Family meetings provide a platform for families to discuss their future, explore values, relationships, careers, and generational perspectives, and strengthen connections. Increasingly, enterprising families are adopting this practice as a scalable tradition that can grow to scaffold increasing governance and relationship complexity over time. These meetings offer opportunities to celebrate milestones, address challenges, practice communication, and more. This brief essay outlines considerations for families and advisors to start and sustain regular family meetings effectively.
Expanding the concept of wealth
Family wealth expert James Hughes Jr. advocates broadening the definition of “financial capital” to include five components of family capital: human, intellectual, spiritual, social, and financial. Families who engage in discussions that cultivate these “family capitals” can gain significant benefits from regular family meetings, which can help foster stronger connections, shared purpose, and effective management of wealth and legacy.
When to begin
The concept of a formal family meeting typically describes a process that may involve financial learning, continuity planning, leadership development, learning effective communication, and conversations about legacy and philanthropy. Such formal meetings usually involve members of young adults and older, but informal practices can begin much earlier. With adjustments, family meetings can begin as early as ages 4 or 5, with age-appropriate topics that evolve over time. For young children, meetings might involve sharing something they’re proud of and a challenge they face, allowing parents to listen and model openness. Frequent meetings allow the development of a family culture that emphasises listening, learning, and supporting one another. As children grow, conversations can expand to include daily life topics such as chores, school, and allowances.
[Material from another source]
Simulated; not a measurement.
{"formula": "MgMnV4O12", "space_group": "C2", "property": "effective masses", "method": {"name": "r²SCAN+U without spin–orbit coupling or phonons, as the bare bands' conductivity masses, averaged over each edge's carriers at 300 K", "program": "The DFT code and BoltzTraP2 26.3.1"}, "notes": ["A carrier's mass is the harmonic mean over directions.", "The distance to the next band is the least at one k-point, among the states within 0.1 eV of the edge.", "A density-of-states mass is that of one band with both spins which would hold as many carriers.", "The moments are held in their order, which a real crystal may have lost at 300 K. Another order, even of nearly the same energy, can halve or double a heavy mass.", "These masses can depend strongly on the U, and with the same U two codes differed by a quarter in one of our tests. Real carriers in such a crystal may hop as small polarons, which are left out.", "Coordinates of k are in the reciprocal axes of the conventional cell.", "The remaining notes are on the crystal's structure and ground state.", "In our tests on oxides of divalent Mn or Ni, the gap in r²SCAN with a U was mostly too narrow, by up to 1.8 eV.", "r²SCAN+U can choose the wrong magnetic order, or give one to a crystal that really has none."], "caution": "Some of these results are doubtful; see the notes after them.", "values": {"electron_mass_mₑ": 11, "electron_masses_by_direction_mₑ": {"along c": 4.9, "normal to the bc plane": 28, "along b": 44}, "electron_density_of_states_mass_mₑ": 9.8, "effective_density_of_conduction_states_at_300_K_per_cm3": 7.7e+20, "conduction_bottom_at": "near k = (1, 0.05, −0.33)", "distance_to_the_next_conduction_band_of_its_spin_eV": 0.0, "distance_to_the_conduction_bottom_of_the_other_spin_eV": 0.05, "hole_mass_mₑ": 4.8, "hole_masses_by_direction_mₑ": {"at 3° from a": 2.6, "along b": 4.9, "at 3° from the normal to the ab plane": 31}, "hole_density_of_states_mass_mₑ": 3.7, "effective_density_of_valence_states_at_300_K_per_cm3": 1.8e+20, "valence_top_at": "Γ", "distance_to_the_next_valence_band_of_its_spin_eV": 0.34, "distance_to_the_valence_top_of_the_other_spin_eV": 1.3}, "structure": {"cell": {"a": 10.678, "b": 8.428, "c": 5.832, "beta": 112.27}, "sites": [["Mg", "2a", 0, -0.0043, 0], ["Mn", "2b", 0, 0.1985, 0.5], ["V", "4c", 0.203, 0.8515, 0.4601], ["V", "4c", 0.2067, 0.6549, 0.9693], ["O", "4c", 0.122, 0.1315, 0.8912], ["O", "4c", 0.1248, 0.0293, 0.4031], ["O", "4c", 0.1332, 0.3661, 0.4525], ["O", "4c", 0.1361, 0.7798, 0.1471], ["O", "4c", 0.143, 0.4827, 0.9453], ["O", "4c", 0.1536, 0.7406, 0.6678]], "relaxed_in": "r²SCAN+U (U = 1.7 eV on Mn and 1 eV on V)", "starting_structure": "a calculated one from the Materials Project"}, "ground_state": {"method": "r²SCAN+U", "program": "dft", "energy_above_hull_meV_per_atom": 81, "magnetic_order": "ferromagnetic", "kind_of_order_is_decided_in_this_method": false}, "notes_on_the_results": {"notes": ["The remaining notes are on the crystal's structure and ground state.", "Another structure of this formula, one from the Materials Project in space group C2 too but with its atoms arranged differently, lies 81 meV per atom below the crystal.", "The magnetic order is undecided, since the lowest states are too close to rank with confidence."], "on_the_method": {"known_error": "We have no test on magnets or on bands as narrow as its electrons' and holes', whose masses depend strongly on the functional and the U, and whose real carriers often hop as small polarons."}}, "run_times": {"this_property": ["r²SCAN+U single point with band energies, 6 runs (18 atoms, 192 k-points, spin-polarised): from 30 s (bands at 1 k-point) to 97 s (bands at 320 k-points) on 16 vCPUs, summing to 6.3 min.", "BoltzTraP2, band interpolation and Boltzmann transport (18 atoms, 11 bands, 497 irreducible k-points): 7 s on 4 vCPUs (AMD EPYC).", "Together these used 1.7 vCPU-hours."]}}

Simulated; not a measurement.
{"formula": "BiSbO4", "space_group": "C2/c", "property": "relaxed structure and ground state", "method": {"name": "RPBE", "program": "dft", "in_general": "The crystal is relaxed with density functional theory in a plane-wave PAW code, using RPBE, a GGA functional, with spin. DFT starts from a learned potential's guess (PET-MAD or PET-OMat) where that lies near the starting structure, and from the starting structure too where the guess goes far. A few collinear magnetic orders are tried wherever a moment survives, and the relaxation keeps the starting symmetry unless such an order lowers it. All this is at 0 K, for perfectly ordered crystals, without zero-point energy, spin–orbit coupling, a Hubbard U or long-range dispersion forces.", "caveats": ["Spin–orbit coupling, which is left out, may narrow this gap. In our tests on 266 insulators with bismuth, pooled over methods from PBE and r²SCAN to hybrids and G₀W₀, it took 0.45 eV off the gap in the median, and up to 1.7."]}, "values": {"volume_Å3_per_atom": 14.46, "density_g_per_cm3": 7.55, "formation_energy_eV_per_atom": -1.158, "band_gap_eV": 2.1, "least_direct_gap_eV": 2.11, "magnetic_order": "none"}, "structure": {"cell": {"a": 12.299, "b": 5.012, "c": 5.752, "beta": 101.81}, "sites": [["Bi", "4e", 0, 0.2276, 0.25], ["Sb", "4c", 0.25, 0.25, 0], ["O", "8f", 0.0965, 0.0928, 0.9573], ["O", "8f", 0.1882, 0.5034, 0.7239]], "relaxed_in": "RPBE", "starting_structure": "a measured one from the Crystallography Open Database", "before_relaxation": {"space_group": "C2/c", "cell": {"a": 12.029, "b": 4.878, "c": 5.452, "beta": 105.29}, "sites": [["Bi", "4e", 0, 0.2375, 0.25], ["Sb", "4c", 0.25, 0.25, 0], ["O", "8f", 0.095, 0.091, 0.966], ["O", "8f", 0.188, 0.458, 0.678]]}}, "measured": ["Measured at 293 K: a = 12.029 Å, b = 4.878 Å, c = 5.452 Å and β = 105.29° (Acta Chemica Scandinavica, 1995; COD 1558107). The relaxed volume is 12.5% larger. In the measured cell, the relaxed fractional coordinates put every atom within 0.34 Å of its measured place."], "notes_on_the_results": {"notes": ["Relaxed BiSbO₄: space group C2/c, 12 atoms in the primitive cell, 14.46 Å³ per atom, 7.55 g/cm³", "Neighbours: Bi has 6 O (2 at 2.20, 2 at 2.35 and 2 at 2.71 Å). Sb has 6 O (2 at 2.01, 2 at 2.04 and 2 at 2.05 Å) [SbO₆ octahedron, angles 82 to 98°]. O1 has 1 Sb at 2.01 Å and 2 Bi at 2.20 and 2.35 Å. O2 has 2 Sb at 2.04 and 2.05 Å (137° apart) and 1 Bi at 2.71 Å. The shortest Bi–Sb distance is 3.65 Å, Bi–Bi 3.67 Å and Sb–Sb 3.81 Å.", "Formation energy: −1.158 eV per atom, from rhombohedral Bi (space group R-3m), rhombohedral Sb (space group R-3m) and O₂ molecules.", "Magnetism: no moments survive from a start with parallel spins.", "Band gap (RPBE): 2.10 eV, indirect, from Γ to a point near k = (0.75, 0, 0). The least direct gap is 2.11 eV, at a point near k = (0.67, 0, 0). Spin–orbit coupling, which is left out, may narrow this gap. In our tests on 266 insulators with bismuth, pooled over methods from PBE and r²SCAN to hybrids and G₀W₀, it took 0.45 eV off the gap in the median, and up to 1.7. Here k is in the reciprocal axes of the conventional cell."]}, "run_times": {"this_calculation": ["RPBE single point, 2 runs (12 atoms): 20 s (60 k-points, spin-polarised) and 23 s (240 k-points) on 4 vCPUs (Intel Xeon).", "RPBE relaxation, 2 runs (12 atoms): 12 s (50 k-points, 2 steps) and 15 s (60 k-points, 9 steps) on 4 vCPUs (Intel Xeon).", "RPBE single point with band energies, 2 runs (12 atoms, 50 k-points): 7 s (bands at 17 k-points) and 18 s (bands at 130 k-points) on 4 vCPUs (Intel Xeon).", "Together these used 6.3 vCPU-minutes."]}}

As families mature, meetings can include structured agendas and discussions about wealth, purpose, and shared values. Formal family meetings offer opportunities to learn together, develop skills, and collaborate on strategies for future challenges. These rituals can grow in complexity, from simple gatherings to sophisticated, multi-day meetings with advisors and experts.
What to include
A basic structure for family meetings might involve:
- Ritual Opening: Start with a game, a check-in, a poem, or sharing recent successes or exciting plans.
- Main Topics: Focus on one or more relevant themes, such as family values, financial literacy, or legacy planning.
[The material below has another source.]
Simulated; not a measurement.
{"formula": "Sr2Pt3AuAl4", "space_group": "P-4m2", "property": "electric field gradients and quadrupole couplings", "method": {"name": "r²SCAN", "program": "our DFT code", "known_error": "In our tests on 74 crystals, 83 quadrupole couplings of various elements lay typically 10% from the measured ones, and within 25% four times in five, though small ones can be far off."}, "notes": ["The gradients are for atoms at rest. Vzz is the tensor's principal value of largest size. A coupling is the size of eQVzz/h, for the isotope's tabulated quadrupole moment Q (Stone, IAEA, INDC(NDS)-0833, 2021). A site's number counts its element's sites in the structure's order. The gradients are calculated with harder PAW data than usual, which can change the gradients at elements other than Au by about a tenth.", "Spin–orbit coupling is left out, which can move the gradients at and beside Pt and Au. In our tests it moved some heavy elements' by next to nothing, and Bi's in Bi₂Se₃ by over half."], "caution": "Some of these results are doubtful; see the notes after them.", "values": {"sites": {"Sr": {"Vzz_1e21_V_per_m2": 2.1, "asymmetry": 0.18, "isotope": "87Sr", "quadrupole_coupling_size_MHz": 15.5, "highest_NQR_line_MHz": 2.58}, "Al1": {"Vzz_1e21_V_per_m2": 0.44, "asymmetry": 0.0, "isotope": "27Al", "quadrupole_coupling_size_MHz": 1.56, "highest_NQR_line_MHz": 0.467}, "Al2": {"Vzz_1e21_V_per_m2": 0.38, "asymmetry": 0.0, "isotope": "27Al", "quadrupole_coupling_size_MHz": 1.35, "highest_NQR_line_MHz": 0.404}, "Al3": {"Vzz_1e21_V_per_m2": -1.04, "asymmetry": 0.76, "isotope": "27Al", "quadrupole_coupling_size_MHz": 3.69, "highest_NQR_line_MHz": 1.01}}}, "structure": {"cell": {"a": 4.462, "c": 10.115}, "sites": [["Sr", "2g", 0, 0.5, 0.2469], ["Pt", "1a", 0, 0, 0], ["Pt", "2g", 0, 0.5, 0.6257], ["Au", "1b", 0.5, 0.5, 0], ["Al", "1c", 0.5, 0.5, 0.5], ["Al", "1d", 0, 0, 0.5], ["Al", "2g", 0, 0.5, 0.8754]], "relaxed_in": "r²SCAN", "starting_structure": "a calculated one from the Alexandria database"}, "ground_state": {"method": "r²SCAN", "program": "our DFT code", "energy_above_hull_meV_per_atom": 45, "magnetic_order": "none"}, "notes_on_the_results": {"notes": ["By Löwdin's projections, Au's d orbitals hold 9.59 electrons, and dxy + dx²−y² − (dxz + dyz)/2 − dz² is −0.01, with z along the axis of Vzz. These counts move charge from anions to cations, so they compare only between sites with like neighbours, and to about 0.03 electron. A positive imbalance makes Vzz more positive, but uneven p orbitals, which aren't counted, often outweigh it.", "The gradient at Pt1 and Pt2 is what is left of large parts that cancel. In our repeats of gradients over 0.3 × 10²¹ V/m² that passed our other checks, our DFT code's and VASP's sizes differed by over a quarter at 3 of 36 sites of Pd and 12 of 55 of Pt.", "At Sr, Pt1, Pt2, Al1, Al2 and Al3, a coarser mesh of k-points may change the gradient by up to a quarter, or by 0.04 × 10²¹ V/m² where it is small."]}, "run_times": {"this_property": ["Our DFT code, r²SCAN single point with electric field gradients, 2 runs (10 atoms, 800 eV cutoff): 43 s (968 k-points) and 81 s (1,960 k-points) on 16 vCPUs (AMD EPYC).", "Our DFT code, r²SCAN single point (10 atoms, 432 k-points): 30 s on 4 vCPUs (AMD EPYC).", "Together these used 35 vCPU-minutes."]}}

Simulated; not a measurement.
{"formula": "SrMgAl2", "space_group": "Cmcm", "property": "electric field gradients and quadrupole couplings", "method": {"name": "r²SCAN", "program": "dft", "known_error": "In our tests on 74 crystals, 83 quadrupole couplings of various elements lay typically 10% from the measured ones, and within 25% four times in five, though small ones can be far off."}, "notes": ["The gradients are for atoms at rest. Vzz is the tensor's principal value of largest size. A coupling is the size of eQVzz/h, for the isotope's tabulated quadrupole moment Q (Stone, IAEA, INDC(NDS)-0833, 2021)."], "caution": "Some of these results are doubtful; see the notes after them.", "values": {"sites": {"Sr": {"Vzz_1e21_V_per_m2": 2.13, "asymmetry": 0.3, "isotope": "87Sr", "quadrupole_coupling_size_MHz": 15.7, "highest_NQR_line_MHz": 2.6}, "Mg": {"Vzz_1e21_V_per_m2": -0.06, "asymmetry": 0.79, "isotope": "25Mg", "quadrupole_coupling_size_MHz": 0.276, "highest_NQR_line_MHz": 0.076}, "Al": {"Vzz_1e21_V_per_m2": -1.14, "asymmetry": 0.31, "Vzz_axis": "at 24° to its shortest bond (to Al)", "isotope": "27Al", "quadrupole_coupling_size_MHz": 4.06, "highest_NQR_line_MHz": 1.2}}}, "structure": {"cell": {"a": 5.019, "b": 11.276, "c": 7.071}, "sites": [["Sr", "4c", 0, 0.1006, 0.25], ["Mg", "4c", 0, 0.7964, 0.25], ["Al", "8f", 0, 0.3885, 0.0622]], "relaxed_in": "r²SCAN", "starting_structure": "a calculated one from the Alexandria database"}, "ground_state": {"method": "r²SCAN", "program": "dft", "energy_above_hull_meV_per_atom": 74, "magnetic_order": "none"}, "notes_on_the_results": {"notes": ["By Löwdin's projections, Al's p orbital along the axis of Vzz holds 0.81 electrons, and the two across it 0.87 each on average. These counts move charge from anions to cations, so they compare only between sites with like neighbours, and to about 0.03 electron. In our tests an imbalance of under 0.2 electron followed the gradient poorly.", "At Sr and Mg, a coarser mesh of k-points may change the gradient by up to a quarter, or by 0.04 × 10²¹ V/m² where it is small."]}, "run_times": {"this_property": ["r²SCAN single point with electric field gradients, 2 runs (8 atoms): 9 s (1,120 k-points) and 15 s (2,160 k-points) on 16 vCPUs (AMD EPYC).", "r²SCAN single point (8 atoms, 480 k-points): 18 s on 4 vCPUs (AMD EPYC).", "Together these used 7.6 vCPU-minutes."]}}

- Shared Listening: Create space for all members to share and be heard.
- Action Plan: Conclude with actionable steps for follow-up.
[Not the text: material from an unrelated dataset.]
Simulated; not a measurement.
{"formula": "LiAsO2", "space_group": "P2_1/c", "property": "effective masses", "method": {"name": "r²SCAN+rVV10 without spin–orbit coupling or phonons, as the bare bands' conductivity masses, averaged over each edge's carriers at 300 K", "program": "The DFT code and BoltzTraP2 26.3.1", "known_error": "In our tests against HSE06 with spin–orbit coupling, r²SCAN's mean masses were 8% off for the electrons of 12 semiconductors and 13% off for the holes of nine, which were mostly too light."}, "notes": ["A carrier's mass is the harmonic mean over directions.", "The distance to the next band is the least at one k-point, among the states within 0.1 eV of the edge.", "Values are capped at 50 mₑ. A heavier mass is only rough, and the interpolation's noise can make it far too light.", "Coordinates of k are in the reciprocal axes of the conventional cell.", "The remaining notes are on the crystal's structure and ground state.", "The gap in r²SCAN+rVV10 is typically 20 to 30% too narrow, by our tests."], "values": {"electron_mass_mₑ": 2.1, "electron_masses_by_direction_mₑ": {"at 2° from [10−1]": 1.2, "at 11° from [101]": 1.8, "along b": "over 50"}, "electron_mass_within_layers_mₑ": 1.4, "electron_density_of_states_mass_mₑ": 4.8, "effective_density_of_conduction_states_at_300_K_per_cm3": 2.7e+20, "conduction_bottom_at": "near k = (0.4, 0, 0.44)", "distance_to_the_next_conduction_band_eV": 0.0, "hole_mass_mₑ": 2.6, "hole_masses_by_direction_mₑ": {"along b": 1.1, "at 16° from [101]": 5.7, "at 8° from [10−1]": 17}, "hole_mass_within_layers_mₑ": 8.5, "hole_density_of_states_mass_mₑ": 6.5, "effective_density_of_valence_states_at_300_K_per_cm3": 4.1e+20, "valence_top_at": "Γ", "distance_to_the_next_valence_band_eV": 0.01}, "structure": {"cell": {"a": 4.697, "b": 16.48, "c": 5.434, "beta": 89.84}, "sites": [["Li", "4e", 0.2568, 0.2082, 0.3513], ["Li", "4e", 0.2439, 0.7076, 0.4811], ["As", "4e", 0.2276, 0.5977, 1.0128], ["As", "4e", 0.2709, 0.0969, 0.8836], ["O", "4e", 0.1019, 0.6166, 0.6974], ["O", "4e", 0.1563, 0.6907, 0.1377], ["O", "4e", 0.3432, 0.1901, 0.008], ["O", "4e", 0.3989, 0.1168, 0.5675]], "relaxed_in": "r²SCAN+rVV10", "starting_structure": "a guess, made by putting other elements into another crystal's structure, and relaxing or resizing it with learned potentials"}, "ground_state": {"method": "r²SCAN+rVV10", "program": "dft", "energy_above_hull_meV_per_atom": 3, "magnetic_order": "none"}, "notes_on_the_results": {"notes": ["Electrons, whose edge lies at a point near k = (0.4, 0, 0.44): 1.17 mₑ at 2° from [10−1], 1.78 at 11° from [101] and 61 along b, with a harmonic mean of 2.09. Within the layers the mass runs from 1.17 mₑ at 2° from [10−1] to 1.78 at 11° from [101], with a harmonic mean of 1.41. Their density-of-states mass, with all bands and valleys, is 4.84 mₑ. At the edge's own wavevector, the next band lies 0.01 eV higher. Among the states within 0.1 eV of the edge, that vertical distance falls to zero."]}, "run_times": {"this_property": ["r²SCAN+rVV10 single point with band energies, 7 runs (32 atoms, 24 k-points): from 24 s (bands at 2 k-points) to 77 s (bands at 259 k-points) on 16 vCPUs (Intel Xeon), summing to 6.3 min.", "BoltzTraP2, band interpolation and Boltzmann transport (32 atoms, 12 bands, 809 irreducible k-points): 20 s on 4 vCPUs (AMD EPYC).", "Together these used 1.7 vCPU-hours."]}}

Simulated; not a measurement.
{"formula": "RbKGa3", "space_group": "I4/mmm", "property": "refractive index and optical absorption", "method": {"name": "r²SCAN by independent particles, moved to HSE06's gap, without excitons, local fields, phonons or spin–orbit coupling", "program": "dft", "known_error": "In our tests on 54 crystals with direct gaps over 1.2 eV, it missed the refractive index measured below the gap by 3% on average, while Abbe numbers were about a quarter too high, and absorption near the edge was often only half the measured."}, "notes": ["Coordinates of k are in the reciprocal axes of the conventional cell."], "caution": "The crystal's structure or ground state is in some doubt; see the notes after the results.", "structure": {"cell": {"a": 6.127, "c": 15.174}, "sites": [["Rb", "4e", 0, 0, 0.3884], ["K", "4d", 0, 0.5, 0.25], ["Ga", "4e", 0, 0, 0.1345], ["Ga", "8i", 0.2933, 0, 0]], "relaxed_in": "r²SCAN", "starting_structure": "a calculated one from the Open Quantum Materials Database"}, "values": {"refractive_index_at_long_wavelengths": 3.96, "electronic_permittivity": 15.7, "refractive_index_at_589_nm": 4.33, "refractive_index_at_589_nm_by_polarisation": {"across c": 4.61, "along c": 3.76}, "birefringence_at_long_wavelengths": 0.322, "birefringence_at_589_nm": 0.849, "abbe_number": null, "onset_of_direct_absorption_at_1_per_μm_eV": 0.86, "onset_above_band_gap_eV": 0.28, "onset_of_direct_absorption_at_10_per_μm_eV": 1.3, "direct_absorption_at_589_nm_per_μm": 61, "efficiency_of_an_ideal_solar_cell_0.5_μm_thick_by_direct_absorption_percent": 14.4}, "ground_state": {"method": "r²SCAN", "program": "dft", "energy_above_hull_meV_per_atom": 2, "magnetic_order": "none"}, "notes_on_the_results": {"notes": ["Every transition is moved up by 0.19 eV, which makes the least direct gap 0.71 eV, as in HSE06. The band gap in HSE06 is 0.57 eV, and without phonons nothing is absorbed between the two.", "The transition across r²SCAN's least direct gap, at a point near k = (0.57, 0.43, 0), is forbidden or nearly so: its Kane energy 2|p|²/m is under 0.01 eV. The first transition at that point whose mean Kane energy is 1 eV or more lies 0.43 eV higher.", "Some polarisation reaches 1 per μm at 0.83 eV, and at 1.07 eV all of them do, a spread of 0.24 eV. By axis, it is first reached at 1.07 eV across c and 0.83 eV along c.", "Up to 8 eV, the mean ε₂, smoothed by 0.1 eV, has a peak of 25 at 2.1 eV.", "Light of 589 nm lies above the direct gap, so the index there is the real part of a complex one, which we haven't tested and which can change fast with the wavelength. The mean index doesn't rise from 656 nm to 486, where it is 5.11 and 3.24, so it has no Abbe number.", "Sunlight (AM1.5G) offers 63.7 mA/cm² above the band gap of 0.57 eV, of which a film 500 nm thick on a mirror, with no reflection at its front, absorbs 52.2 by direct transitions. With only the radiative loss of a perfect absorber with that gap, a film's efficiency would be 14.4%.", "The onsets share the error of HSE06's gap. In our tests on 27 semiconductors to which it gave under 1 eV, HSE06 missed the measured gap by 0.2 eV on average.", "The remaining notes are on the crystal's structure and ground state.", "In r²SCAN, a gap as narrow as this crystal's is often half the real one, or less."]}, "run_times": {"this_property": ["HSE06 single point with band energies (10 atoms, 75 k-points, bands at 7 k-points): 33 s on 16 vCPUs (Intel Xeon).", "r²SCAN single point with independent-particle optics (10 atoms, 147 k-points, 108 bands, k·p interpolation between the k-points): 85 s on 4 vCPUs (Intel Xeon).", "r²SCAN single point with independent-particle optics (10 atoms, 147 k-points, 1 k-point for the optics, 17 empty bands): 19 s on 4 vCPUs (Intel Xeon).", "Together these used 16 vCPU-minutes."]}}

As families grow into the practice, these meetings can serve as platforms for learning collaborative decision-making, discussing philanthropy, and fostering financial literacy. For multi-generational families, family meetings also become opportunities to celebrate rites of passage, share wisdom, and integrate the perspectives of both older and younger generations.
When to outsource
For families transitioning to more formal, structured meetings, outsourced facilitation can provide invaluable support. Expert facilitators can help navigate sensitive topics, resolve conflicts, and create effective future planning strategies.
When a family member acts as the facilitator, they face inherent challenges in balancing their dual roles as both participant and mediator, which can impact power dynamics and impartiality. Bringing in a neutral facilitator allows for:
- Managing complex discussions with impartiality
- Providing educational components on communication, financial literacy, decision-making, leadership, and more
- Collaboratively planning meeting objectives and structure
Professional facilitators ensure that meetings remain productive and aligned with the family’s goals, helping them to maximize the value of this important practice.
In conclusion
Family meetings, when thoughtfully designed and implemented, provide a powerful tool for fostering deeper connections, shared purpose, and intergenerational continuity. By starting simple and scaling as needed, families can create a lasting tradition that supports their collective success and legacy, and offers significant opportunities for shared understanding, strong family culture, and practices that support a long runway for generational family connections.